PROBLEM REQUIREMENTS. Every line from the top of the material through the line holding "With WC, we" should be copied exactly, and only those lines.

(SUPPLIED ENTRIES begins)

Computed values

With PBE+D3(BJ), we obtain for a sheet of SnSSe (space group Cm) (2 layers) (remark: doubtful) an electron affinity of 5.19 eV.
With WC, we obtain for a (11-20) slab of ordered Sc<sub>0.75</sub>In<sub>0.25</sub>N (space group R-3m) (thickness t = 8.0 Å) an electron affinity of 2.98 eV.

DFT results

Q: What does LDA give for tetragonal (P42/nmc) ZrO2 with Sn on 3.12% of the cation sites and uncompensated vacancies on 3.12% of the O sites (stress-free, one quasi-random Zr31SnO62 cell) (remark: not checked against measurements)?
A: The theoretical E_g (counting any defect levels) is 1.4 eV.

Task: estimate the PBEsol ΔSCF on r2SCAN geometries result for substitutional C on the O site (C(O)) in rutile tin(IV) oxide (charge +4, atom: Sn with 5 O at 1.99 to 2.36 Å and 1 C at 2.35 Å, 2.1 Å from the defect) (remark: such values missed their lab check, which had only other elements; metastable, as the same atoms form a lower defect; a lower, rearranged state exists).
Answer: Sn 3d BE shift vs. pristine crystal 1.41 eV

Task: estimate the PBE0-D3(BJ)//ωB97X-D3(BJ) result for the SbOCl + O channel of gas-phase SbO2Cl dissociation (remark: not checked against measurements).
Answer: dissociation energy at 0 K 2.09 eV

Task: estimate the optB88-vdW//rev-vdW-DF2 result for Cu(Me-amd) adsorbed on Al-terminated θ-CuAl2(001) (Me-amd: N,N'-dimethylacetamidinate) (remark: the same calculation in rev-vdW-DF2 missed its lab check; some starts fell apart, so it may be short-lived).
Answer: energy of adsorption (negative = exothermic) -4.48 eV and formation energy relative to Cu(s), CH4(g), NH3(g) and H2(g) 2.91 eV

{"compound": "TaFe2", "space_group": "Fd-3m", "method": "SevenNet-0 (machine-learned potential)", "Voigt–Reuss–Hill shear modulus [GPa]": 48.04, "Young's modulus (Voigt–Reuss–Hill average) [GPa]": 130.9, "C11 [GPa]": 219.2, "C12 [GPa]": 127.7, "C44 [GPa]": 49.63, "Poisson's ratio νH in the Hill approximation": 0.362, "measured": "TaFe2 (P63/mmc): Young's modulus 282 GPa (nanoindentation)"}
{"compound": "AuHO2", "system": "sheet, -1.5% uniaxial strain along a shortest lattice vector", "method": "PBE0@PBE", "remark": "doubtful", "ionisation energy [eV]": 8.0}
{"compound": "orthorhombic TiNbSi2", "space_group": "Pmm2", "method": "PBE", "cell volume per atom [Å^3/atom]": 15}
{"compound": "trigonal ordered Ga0.5Al0.5P", "space_group": "P3m1", "system": "uniaxial strain ε = +1% along [1-100]", "method": "PBEsol", "E(ε) − E(0) [meV/atom]": 0.837, "σ_uniaxial (tensile > 0) [GPa]": 1.306}
{"compound": "tetragonal tungsten digermanide", "space_group": "I4/mmm", "method": "PW91", "DOS within ~0.2 eV of EF [states/eV per atom]": 0.301, "mean Fermi velocity ⟨vF⟩ [10⁵ m/s]": 4.574}
{"compound": "orthorhombic tantalum pentoxide", "space_group": "Pmmn", "method": "LDA", "volumetric mass density [g cm⁻³]": 7.863, "average nearest-neighbour interatomic distance [Å]": 1.911, "unit-cell parameter a [Å]": 3.794, "cell length b [Å]": 12.87, "unit-cell edge length c [Å]": 3.822, "closest interatomic contact involving tantalum [Å]": 1.881, "measured": "Ta2O5 (β, orthorhombic): density 8.18 g/cm³"}
{"compound": "orthorhombic ordered NbAs0.5P0.5", "space_group": "Imm2", "method": "LDA", "longest P bond length in the first coordination shell [Å]": 2.532}
{"compound": "orthorhombic lithium manganese phosphate", "space_group": "Pnma", "method": "HSEsol", "remark": "not the ground state", "largest atomic spin magnetic moment [Bohr magnetons]": 4.604, "measured": "ordered moment 5.2 μB (olivine, for Mn, neutron diffraction)"}
{"compound": "rhombohedral ordered AlP0.5As0.5", "space_group": "R3m", "system": "biaxial ε∥ = -0.5%, (0001) plane", "method": "PBEsol", "cell volume per atom [Å^3/atom]": 22}
{"compound": "rhombohedral ScInGa2O6", "space_group": "R3", "system": "ordered R3 structure with 100% unlike-atom pairs", "method": "PBEsol", "calculated E_gap [eV]": 2.8}
{"compound": "orthorhombic FeCoB2", "space_group": "Pmn2_1", "method": "MS2", "remark": "doubtful: it includes the strain energy of another functional's geometry", "formation enthalpy [eV per atom]": -0.3}
{"compound": "tetragonal ordered Ca0.5Sr0.5TaO3", "space_group": "P4/mmm", "method": "r2SCAN", "DOS within ~0.2 eV of EF [states/eV per atom]": 0.236}
{"compound": "trigonal Hf4Ti2CN5", "space_group": "P-3m1", "method": "PBE", "remark": "doubtful: it includes the strain energy of another functional's geometry", "formation enthalpy [eV per atom]": -1.4}
{"compound": "monoclinic MoSeO4", "space_group": "P2/m", "system": "under 7.5 GPa", "method": "PBEsol", "DOS within ~0.4 eV of EF [states/eV per atom]": 0.400, "largest atomic spin magnetic moment [Bohr magnetons]": 0.953}
{"compound": "TiO2", "space_group": "Pbcn", "system": "on the lattice of SnO2", "method": "PBEsol", "remark": "without LO-TO splitting", "highest-frequency Γ mode without LO–TO splitting [cm⁻¹]": 700, "measured": "unstrained TiO2 (rutile, P42/mnm): highest zone-centre phonon 826 cm⁻¹ (single crystal, B2g mode)"}
{"compound": "rhombohedral Ni2H", "space_group": "R-3m", "system": "[0001] axis strained by +1%, remaining dimensions unchanged", "method": "PBE", "DOS within ~0.2 eV of EF [states/eV per atom]": 1.177, "mean Fermi velocity ⟨vF⟩ [10⁵ m/s]": 2.140, "electron spin polarization in an energy window around EF [%]": -54.18, "largest atomic spin magnetic moment [Bohr magnetons]": 0.220, "E(ε) − E(0) [meV/atom]": 0.774, "σ_uniaxial (tensile > 0) [GPa]": 3.088}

* Mg2CdZnS4 (space group R3m): PBEsol+D3(BJ) volume per atom 22 Å³/atom
* B2 iron monosilicide, biaxially strained by +1% in the (110) plane: TPSS volume per atom 10 Å³/atom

Calculated properties

an AgCu₂Ni(112̄0) slab [R3m, #160] (3.9-Å-thick slab) was studied in GGA-PBEsol, where its computed band gap equals 0.0 eV. Within GGA-PBEsol, a (311)-oriented surface of Cu₃Si (tricopper silicide) [Pm3̄m, #221] (9.7-Å-thick slab) is found to have a computed band gap of 0.0 eV. The (100) surface of Ti2Ni2Sn [P42/mnm] (6.7 Å film) was studied in GAM, where its computed band gap equals 0.0 eV. Mg2C [Fm-3m] was studied in SCAN, where its computed band gap equals 1.0 eV. Within GGA-PBEsol, Pb₈Ru [P6̄2m, #189] is found to have a computed band gap of 0.0 eV. Within HSE, a Nb₂Ru₅Ti₃(110) slab [P4/mmm, #123] (6.5-Å-thick slab) is found to have a computed band gap of 0.0 eV. A sheet of Ta2Cr2O11 [R-3m] (2 layers) was studied in N12-SX, where its computed band gap equals 3.2 eV. Within GAM, CdGa₂HfO₆ [P3̄m1, #164] is found to have a computed band gap of 1.5 eV.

(SUPPLIED ENTRIES ends)

EXERCISE SOLUTION.
Computed values

With PBE+D3(BJ), we obtain for a sheet of SnSSe (space group Cm) (2 layers) (remark: doubtful) an electron affinity of 5.19 eV.
With WC, we obtain for a (11-20) slab of ordered Sc<sub>0.75</sub>In<sub>0.25</sub>N (space group R-3m) (thickness t = 8.0 Å) an electron affinity of 2.98 eV.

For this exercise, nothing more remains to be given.